In at least one jurisdiction, under certain circumstances, evidence of the commission of offenses other than the one on trial is admitted by the court and considered by the jury after a verdict of guilty is rendered and before other elements affecting the punishment to be administered are considered; but this practice prevails under statute so providing (see Wigmore on Evidence, volume 1, pp. 426-7, section 196, part 2a and note), and where, we take it, there is no announced public policy rule against piecemeal verdicts. In Pennsylvania, however, in the absence of a statute so providing, we do not permit jurors to render piecemeal verdicts; all their conclusions *154
must be comprehended in a single verdict: Panek v. Scranton Ry. Co.,
As to point (3), concerning the notation in the confession of Wilson of his identification as his property of the pistol with which the murder was committed, no objection to its admissibility on the ground now stated —, that it contained a mere conclusion of the stenographer —, was made at the time this evidence was offered; nor was any motion subsequently made to strike it out.

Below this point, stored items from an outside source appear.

Relaxed structures: Im-3m Ta(110) on I-4 ZnAl2Se4(100)

15 cells of Ta(110) on 2 of ZnAl2Se4(100), with [1-13] along [010]; the film is strained by +4.8% and −0.2% in the plane and −2.1% along its normal. The learned potential PET-MAD placed the film on the substrate, for up to three pairs of terminations. DFT then relaxed up to 6 Å on each side of the interface, with the rest of the substrate held and the rest of the film rigid, and the same atoms of each slab alone.

The interface (Al28Se56Ta75Zn14), relaxed in r2SCAN+rVV10:
173
Lattice="5.5429 0 0 0 21.7036 0 0 0 43.2" pbc="T T F"
Se 1.463 1.282 6.635
Se 1.463 12.134 6.635
Se 4.113 4.137 6.747
Se 4.113 14.989 6.747
Al 2.74 2.65 7.978
Al 2.74 13.502 7.978
Zn 0.349 0.457 8.467
Zn 0.349 11.309 8.467
Al 5.171 4.981 8.568
Al 5.171 15.833 8.568
Se 4.135 6.881 9.524
Se 4.135 17.733 9.524
Se 1.417 3.954 9.641
Se 1.454 9.416 9.578
Se 1.417 14.806 9.641
Se 1.454 20.268 9.578
Se 4.095 1.47 9.674
Se 4.095 12.322 9.674
Zn 2.758 5.45 11.024
Al 0.011 8.152 11.006
Al 2.786 10.835 10.992
Zn 2.758 16.302 11.024
Al 0.011 19.004 11.006
Al 2.786 21.687 10.992
Se 1.373 1.414 12.322
Se 1.373 12.266 12.322
Se 4.231 3.991 12.374
Se 4.083 9.417 12.409
Se 4.231 14.843 12.374
Se 4.083 20.269 12.409
Se 1.403 6.86 12.466
Se 1.403 17.712 12.466
Zn 0 0 13.778
Al 2.771 2.713 13.778
Al 0 5.426 13.778
Zn 0 10.852 13.778
Al 2.771 13.565 13.778
Al 0 16.278 13.778
Se 4.14 6.86 15.089
Se 1.46 9.417 15.146
Se 4.14 17.712 15.089
Se 1.46 20.269 15.146
Se 4.175 1.435 15.237
Se 1.312 3.991 15.181
Se 4.175 12.286 15.237
Se 1.312 14.843 15.181
Al 2.771 0 16.549
Zn 2.771 5.426 16.549
Al 0 8.139 16.549
Al 2.771 10.852 16.549
Zn 2.771 16.278 16.549
Al 0 18.991 16.549
Se 1.368 1.435 17.861
Se 4.231 3.991 17.917
Se 1.368 12.286 17.861
Se 4.231 14.843 17.917
Se 1.403 6.86 18.009
Se 4.083 9.417 17.952
Se 1.403 17.712 18.009
Se 4.083 20.269 17.952
Zn 0 0 19.32
Al 2.771 2.713 19.32
Al 0 5.426 19.32
Zn 0 10.852 19.32
Al 2.771 13.565 19.32
Al 0 16.278 19.32
Se 1.484 20.164 20.51
Se 4.142 6.901 20.596
Se 4.112 17.683 20.626
Se 1.299 3.995 20.739
Se 1.42 9.459 20.739
Se 4.162 1.408 20.784
Se 4.241 12.327 20.761
Se 1.304 14.835 20.751
Zn 2.662 5.573 22.05
Al 2.897 10.842 22.049
Al 0.007 19.011 21.991
Al 2.806 21.518 21.967
Al 5.533 8.109 22.133
Zn 2.664 16.314 22.146
Se 1.21 1.042 23.222
Se 4.176 4.225 23.388
Se 4.056 9.361 23.475
Se 4.316 15.181 23.545
Se 4.174 20.239 23.485
Se 1.363 17.901 23.579
Se 1.299 6.862 23.684
Se 1.856 12.193 23.706
Al 2.671 2.618 24.17
Al 5.084 17.008 25.031
Al 3.333 13.584 25.079
Al 5.247 5.724 25.223
Zn 0.611 21.09 25.186
Zn 2.356 10.277 25.3
Se 0.982 3.508 25.656
Se 1.356 15.29 25.732
Se 3.729 1.202 25.808
Se 5.053 11.497 25.777
Ta 4.631 3.473 27.541
Ta 1.342 7.8 27.493
Ta 3.861 9.306 27.491
Ta 2.856 17.951 27.458
Ta 5.451 19.329 27.487
Ta 2.452 20.815 27.459
Ta 2.068 2.055 27.608
Ta 1.759 5.041 27.604
Ta 3.442 12.206 27.629
Ta 0.502 13.518 27.552
Ta 3.14 15.001 27.594
Ta 5.213 0.45 27.711
Ta 4.264 6.441 27.66
Ta 0.99 10.634 27.672
Ta 0.135 16.511 27.678
Ta 3.569 1.294 29.847
Ta 0.568 2.755 29.813
Ta 3.19 4.211 29.817
Ta 0.228 5.666 29.823
Ta 2.761 7.12 29.828
Ta 5.384 8.541 29.76
Ta 4.644 14.33 29.83
Ta 1.689 15.764 29.849
Ta 4.228 17.249 29.827
Ta 1.325 18.635 29.758
Ta 3.95 20.103 29.757
Ta 2.456 9.96 29.851
Ta 4.981 11.424 29.857
Ta 2.007 12.868 29.854
Ta 1.049 21.511 29.862
Ta 5.017 0.577 32.092
Ta 2.061 2.024 32.092
Ta 4.648 3.47 32.092
Ta 1.691 4.917 32.092
Ta 4.278 6.364 32.092
Ta 1.322 7.811 32.092
Ta 3.909 9.258 32.092
Ta 0.952 10.705 32.092
Ta 3.539 12.152 32.092
Ta 0.583 13.599 32.092
Ta 3.17 15.046 32.092
Ta 0.213 16.493 32.092
Ta 2.8 17.939 32.092
Ta 5.387 19.386 32.092
Ta 2.43 20.833 32.092
Ta 3.539 1.3 34.413
Ta 0.583 2.747 34.413
Ta 3.169 4.194 34.413
Ta 0.213 5.641 34.413
Ta 2.8 7.088 34.413
Ta 5.386 8.535 34.413
Ta 2.43 9.982 34.413
Ta 5.017 11.428 34.413
Ta 2.061 12.875 34.413
Ta 4.647 14.322 34.413
Ta 1.691 15.769 34.413
Ta 4.278 17.216 34.413
Ta 1.322 18.663 34.413
Ta 3.908 20.11 34.413
Ta 0.952 21.557 34.413
Ta 5.016 0.58 36.57
Ta 2.06 2.026 36.57
Ta 4.647 3.473 36.57
Ta 1.69 4.92 36.57
Ta 4.277 6.367 36.57
Ta 1.321 7.814 36.57
Ta 3.908 9.261 36.57
Ta 0.951 10.708 36.57
Ta 3.538 12.155 36.57
Ta 0.582 13.602 36.57
Ta 3.168 15.049 36.57
Ta 0.212 16.495 36.57
Ta 2.799 17.942 36.57
Ta 5.386 19.389 36.57
Ta 2.429 20.836 36.57

The strained slab of Im-3m Ta(110) alone (Ta75), relaxed in r2SCAN+rVV10:
75
Lattice="5.5429 0 0 0 21.7036 0 0 0 22.4" pbc="T T F"
Ta 4.996 0.554 6.745
Ta 2.041 2 6.745
Ta 4.625 3.448 6.745
Ta 1.67 4.895 6.745
Ta 4.257 6.343 6.745
Ta 1.301 7.788 6.745
Ta 3.885 9.236 6.745
Ta 0.932 10.682 6.745
Ta 3.518 12.13 6.745
Ta 0.562 13.577 6.745
Ta 3.148 15.023 6.745
Ta 0.191 16.47 6.745
Ta 2.779 17.917 6.745
Ta 5.365 19.365 6.745
Ta 2.409 20.81 6.744
Ta 3.518 1.278 8.924
Ta 0.562 2.724 8.923
Ta 3.148 4.171 8.924
Ta 0.192 5.618 8.924
Ta 2.779 7.065 8.924
Ta 5.365 8.512 8.923
Ta 2.409 9.959 8.924
Ta 4.996 11.406 8.924
Ta 2.04 12.853 8.924
Ta 4.627 14.3 8.924
Ta 1.67 15.747 8.924
Ta 4.257 17.194 8.924
Ta 1.301 18.64 8.924
Ta 3.887 20.087 8.924
Ta 0.931 21.534 8.924
Ta 4.995 0.551 11.201
Ta 2.039 1.998 11.201
Ta 4.626 3.445 11.201
Ta 1.67 4.892 11.201
Ta 4.256 6.339 11.201
Ta 1.3 7.786 11.201
Ta 3.887 9.233 11.201
Ta 0.931 10.68 11.201
Ta 3.517 12.127 11.201
Ta 0.561 13.573 11.201
Ta 3.148 15.02 11.201
Ta 0.192 16.467 11.201
Ta 2.778 17.914 11.201
Ta 5.365 19.361 11.201
Ta 2.409 20.808 11.201
Ta 3.517 1.275 13.522
Ta 0.561 2.722 13.522
Ta 3.148 4.169 13.522
Ta 0.191 5.616 13.522
Ta 2.778 7.062 13.522
Ta 5.365 8.509 13.522
Ta 2.409 9.956 13.522
Ta 4.995 11.403 13.522
Ta 2.039 12.85 13.522
Ta 4.626 14.297 13.522
Ta 1.67 15.744 13.522
Ta 4.256 17.191 13.522
Ta 1.3 18.638 13.522
Ta 3.887 20.085 13.522
Ta 0.93 21.532 13.522
Ta 4.994 0.554 15.679
Ta 2.038 2.001 15.679
Ta 4.625 3.448 15.679
Ta 1.669 4.895 15.679
Ta 4.255 6.342 15.679
Ta 1.299 7.789 15.679
Ta 3.886 9.236 15.679
Ta 0.93 10.683 15.679
Ta 3.516 12.13 15.679
Ta 0.56 13.576 15.679
Ta 3.147 15.023 15.679
Ta 0.191 16.47 15.679
Ta 2.777 17.917 15.679
Ta 5.364 19.364 15.679
Ta 2.408 20.811 15.679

Furthermore, the point now insisted upon was not urged in the court below, even in the motion for a new trial. Under these circumstances, and considering the fact that the record contained other evidence of such identification, the rule applies that, when evidence objected to on inadequate grounds is admitted, an appellate court will not consider adequate grounds urged for the first time on appeal: Brown v. Kittanning Clay Products Co.,
The fact that the pistol which defendants used in the murder of Cocco and subsequently in the other hold-ups mentioned in the evidence, was taken from the possession of Christy, who was with defendant Wilson on the *156 night of the latter's arrest, is of no controlling significance, for there is ample evidence from which the conclusion could be drawn that the weapon passed from Wilson to Christy, on the evening in question, after the street car robbery.
No other points in the case call for discussion; we have considered all of any importance, and find no reversible error.
The judgments appealed from are affirmed; the record to be remitted to the court below for purposes of execution.